In 1749, a wealthy landowner named Nathaniel Clements purchased around 10,000 acres in the Mohill area of County Leitrim. Upon doing so, his son Robert became the 1st Earl of Leitrim. On their new estate, the Clements family took up residence in a modest dwelling already on the estate. However, they had their eyes on building a far more impressive residence worthy of their name and their stature – a magnificent castle.
By the start of the 19th century, work had begun on the Clements family’s new home under the watchful eyes of the Earl. Sometime in 1839, Robert Clements died both suddenly and young, which passed the management of the estate to his brother William Sydney Clements. Although Sydney worked with his brother managing the build of Lough Rynn, as a second son, he never expected to inherit the lands or titles. However, in 1854, that’s exactly what he did, taking full ownership of the estate on the death of his father, thus becoming the 3rd Earl of Leitrim or Lord Leitrim as he preferred.
A ruthless resident
Lord Leitrim soon became the most notorious of all the residents of Lough Rynn Castle. A bold yet reckless soldier in his youth, he seemed to revel in growing into a callous and merciless landlord. He took particular pride in the ruthless way he evicted his tenants, with few escaping his reach, his brutality or his pettiness. Whether it was his work, his ego or his reputation, he remained unmarried, preferring instead to travel around his estates keeping a close eye on his tenants, something his journals, account books and rent ledgers outline in great detail.

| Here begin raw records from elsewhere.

Computed values

Within DFT (PBEsol), TiNbZr4Zn6 (I4/mmm) (remark: doubtful: the cell and its end members may not have kept one structure) is found to have an energy of mixing from TiZr2Zn3 and NbZr2Zn3 in the P4/mmm structure of 13.09 meV/atom.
Computed values

1. VScO4 (Cmcm): r²SCAN (remark: doubtful) harmonic mean of the directional hole effective masses 2.094 m₀
2. CoMn2CrTa2 (C2/m): WC (remark: doubtful: it includes the strain energy of another functional's geometry) ΔH_mix relative to Ta2CrMn3 (R-3m) and Ta2CrCo3 (R-3m) -6.003 meV/atom
3. RhZrLiGe (F-43m): WC lowest ω_opt(Γ) (< 0 if imaginary) 175.4 cm-1
4. ordered Sn0.375Ge0.625 (P-43m): r²SCAN lowest ω_opt(Γ) (< 0 if imaginary) 58.44 cm-1
5. Pt2Ti3Si (P4/mmm): GGA-PBEsol average volume per atom 14.6 A^3/atom
6. AlCu2Mo (P4mm): HSE theoretical E_gap 0.00 eV
7. NdCsS2 (P63/mmc): PBEsol+SOC magnetic moment 0.74 Bohr magnetons per atom
8. AlZn2Ti3 (Cmmm): r²SCAN density of electronic states g(E) within roughly 0.2 eV on either side of the Fermi level 0.920 states/eV per atom
9. ordered In2Sb0.5P0.5Bi (I-4): GGA-PBEsol E_f -0.02 eV per atom
10. Cu4PtRuMg2 (I4/mmm): GGA-PBEsol incompressibility 148 GPa
11. PbAlBHfSe6 (R3): HSE electron effective mass 0.37 m₀
12. AgInGa4Te2S2Se4 (P2): HSE average volume per atom 26.8 A^3/atom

When he wasn’t being particularly hard on farmers, he was also an active parliamentarian working tirelessly with William Smith O’Brien, a radical Catholic politician, to get administrative and agricultural reforms pushed through parliament. However, unable to break the spirit of hardened politicians as easily as he was those of the peasants under him, his aversion to authority continually led to constant clashes with those in parliament and, in particular, the big wigs in Administration in Dublin Castle. At one stage during the famine, he pointed the finger at the government as the cause of the catastrophic events unfolding around the country. Disillusioned, angry and less able, he retired as an MP in 1847, leaving his seat to his brother Charles.
A refocusing of efforts
With more time on his hands, Lord Leitrim, his ego bruised after countless battles with his fellow statesmen, put all his efforts into turning his home into a castle worthy of even his fiercest critics’ appreciation. Additional outbuildings including a stables, couch house and even a dairy, were added. The best stonemasons, whom he brought in from London, built most of these to his own design.
Workers, farmers and machine operators worked tirelessly to realise Lord Leitrim’s dream. Each week, they’d prop themselves upon the ‘pay seat’ under the porch opposite the offices and wait for their hard-earned wages. When it was their turn, they’d stand on a stone block under a tiny window near the door of the coach house, from which they’d receive their money. While treats were rare, Christmas would (sometimes) see Sydney distribute meat amongst the workers and their families.
A fitting end
In 1878, Lord Leitrim undertook a number of particularly brutal evictions from his estates in Donegal. Afterwards, while travelling from Donegal back to Lough Rynn, William Sydney Clements was assassinated in a hail of bullets aged 72. The list of potentials culprits was as large as the number of enemies he had made over the years. While his treatment of his tenants, his fellow politicians and his employees was terrible, he seemed to have particular resentment of women. In fact, shortly before his murder, an accusation was aimed at Lord Leitrim for having debauched one of his young servant girls – the daughter of one of his three assassins.
Lough Rynn Castle
Lord William Sydney Clements, 3rd Earl of Leitrim, never lived to see the completion of his magnificent home. After years of toing and froing within the Clements family, including the mysterious disappearance of one Sydney’s heirs, ownership of Lough Rynn castle was taken over by Colonel Henry Theophilus Clements. He added a magnificent new wing with the renowned designer Sir Thomas Drew, which included the Baronial Hall, a chapel, reception, living room, dining room, a basement cellar, fourteen bedrooms, four bathrooms, two pantries, one study and even a smokehouse.
Years of land wars, land leagues and land grabs followed as Ireland began its change into the country it was to become in the 20th century. The Clements remained at Lough Rynn up to the 1970s, albeit on a much smaller estate. After Marcus Clements and his family closed the doors of Lough Rynn for the last time, the castle fell into disrepair. After a short spell as a visitor attraction in the 1990s that helped spruce the place up, something very special happened.
Something to be shared by all
In 2001, local father and son Alan and Albert Hanly purchased the ailing building. Over the seven years that followed, they lovingly brought it back to its former glory, so that its magic could be shared with all who laid eyes on it. A secluded location, standard-setting craftsmanship, breathtaking views and the perfect blend of old-world elegance and new-world luxury, has turned Lough Rynn Castle from a tyrant’s home into a truly magical destination.